Europe's leading scientists have pledged to embrace and expand the role of technology in the Humanities. In a Science Policy Briefing released today by the European Science Foundation (ESF), they argue that without Research Infrastructures (RIs) such as archives, libraries, academies, museums and galleries, significant strands of Humanities research would not be possible. By drawing on a number of case studies, the report demonstrates that digital RIs offer Humanities scholars new and productive ways to explore old questions and develop new ones.
According to Professor Claudine Moulin, lead scientist and Chair of the ESF Science Policy Briefing editorial group: "Making our cultural heritage accessible in digital form, and interlinking it sensitively with other resources, opens a new frontier for Humanities research for addressing grand challenges in the Humanities themselves, and at the interface with other research domains."
The report argues that while there are many sophisticated RIs in other domains of science that can inform and further Humanities research, ultimately, it is also necessary for Humanities scholars to build and have access to 'fit for purpose' Humanities RIs, given the nature of their data sets, research methods and working practices.
Despite the advancements of recent decades, some Humanities researchers have been reluctant to realise and acknowledge the advantages that the application of computing technology to Humanities can bring.

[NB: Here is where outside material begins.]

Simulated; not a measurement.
{"formula": "YNpO4(OH)2", "space_group": "P-1", "property": "elastic stiffness", "method": {"name": "r²SCAN, from the stresses under strains of about 1% with the atoms relaxed, at 0 K", "program": "dft", "known_error": "In our tests of r²SCAN on semiconductors and insulators without moments, the bulk modulus was typically 6% from the measured one (167 crystals), and the shear modulus 4%, mostly too high (57)."}, "notes": ["The constants are the independent ones, in Voigt's notation, with x along a and y in the plane of a and b.", "The first three moduli are a polycrystal's, as Hill's means of Reuss's and Voigt's bounds, and they give the sound speeds and the Debye temperature. The hydrostatic bulk modulus is a single crystal's, in the limit of zero pressure. The minimum conductivity is Cahill's estimate of what vibrations alone would carry in the same solid fully disordered, at high temperature, and isn't the crystal's.", "An elastically stable crystal can still have unstable vibrations.", "The values leave out spin–orbit coupling.", "The remaining notes are on the crystal's structure and ground state.", "Where empty 5f levels set the gap, that in r²SCAN can be far narrower than a hybrid functional's, and we haven't tested it against measurement.", "With spin–orbit coupling a gap in r²SCAN is usually too narrow, so it needn't be nearer the real one than the gap without."], "caution": "Some of these results are doubtful; see the notes after them.", "structure": {"cell": {"a": 5.108, "b": 5.291, "c": 5.906, "alpha": 63.22, "beta": 67.24, "gamma": 63.58}, "sites": [["Y", "1a", 0, 0, 0], ["Np", "1h", 0.5, 0.5, 0.5], ["O", "2i", 0.0764, 0.7502, 0.7461], ["O", "2i", 0.2762, 0.5763, 0.2701], ["O", "2i", 0.4037, 0.1428, 0.721], ["H", "2i", 0.1009, 0.2575, 0.2708]], "relaxed_in": "r²SCAN", "starting_structure": "a calculated one from the Alexandria database"}, "values": {"bulk_modulus_GPa": 41.1, "shear_modulus_GPa": 28.9, "young_modulus_GPa": 70.3, "poisson_ratio": 0.21, "elastically_stable": true, "elastic_constants_GPa": {"C11": 78.7, "C12": 5.1, "C13": 42.0, "C22": 58.5, "C23": 38.6, "C33": 111, "C44": 42.6, "C55": 59.5, "C66": 26.2, "C14": -18.9, "C15": -17.7, "C16": 4.7, "C24": 12.0, "C25": 7.9, "C26": -3.1, "C34": -12.5, "C35": -3.6, "C36": -2.6, "C45": -0.3, "C46": 1.5, "C56": -25.6}, "density_g_per_cm3": 5.67, "hydrostatic_bulk_modulus_GPa": 35.6, "bulk_modulus_bounds_GPa": [35.6, 46.7], "shear_modulus_bounds_GPa": [21.4, 36.5], "universal_anisotropy_index": 3.9, "bulk_over_shear_modulus": 1.42, "young_moduli_along_x_y_z_GPa": [53.2, 37.0, 63.2], "linear_compressibilities_along_x_y_z_per_TPa": [13.0, 16.6, -1.49], "longitudinal_sound_speed_km_per_s": 3.75, "transverse_sound_speed_km_per_s": 2.26, "mean_sound_speed_km_per_s": 2.5, "debye_temperature_K": 321, "minimum_lattice_thermal_conductivity_W_per_m_K": 0.86}, "ground_state": {"method": "r²SCAN", "program": "dft", "energy_above_hull_meV_per_atom": 41, "magnetic_order": "none"}, "notes_on_the_results": {"notes": ["The crystal is so anisotropic that its polycrystal's shear modulus, and what follows from that, is only a rough guide."]}, "run_times": {"this_property": ["r²SCAN relaxation in a fixed cell for the elastic constants, 13 runs (10 atoms, 180 k-points): from 8 s (2 steps) to 56 s (8 steps) on 16 vCPUs (Intel Xeon), summing to 7.7 min."]}}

In order to attract a new generation of Humanities researchers to carry out such work, a number of ongoing problems need to be addressed. According to the Science Policy Briefing, these include the development of a language of common understanding between the computing and non-computing Humanities, the lack of appropriate funding models for such projects, as well as the institutional and professional transformations that are needed to underpin such work.
Professor Milena Žic Fuchs, Chair of the Standing Committee for the Humanities at the ESF, comments: "Digital infrastructures are developing rapidly but unevenly, and there is an urgent need for coordination, standardisation and sharing of experience to prevent unnecessary duplication and the atomisation of good initiatives. This Science Policy Briefing identifies already pressing and future needs by focusing on current developments and initiatives, with the aim of bringing to the fore intellectual challenges rather than mainly technical or funding issues."
The report's focus in on developing a common strategy on RIs in the Humanities at a European level; it identifies seven key areas of priorities and future research directions.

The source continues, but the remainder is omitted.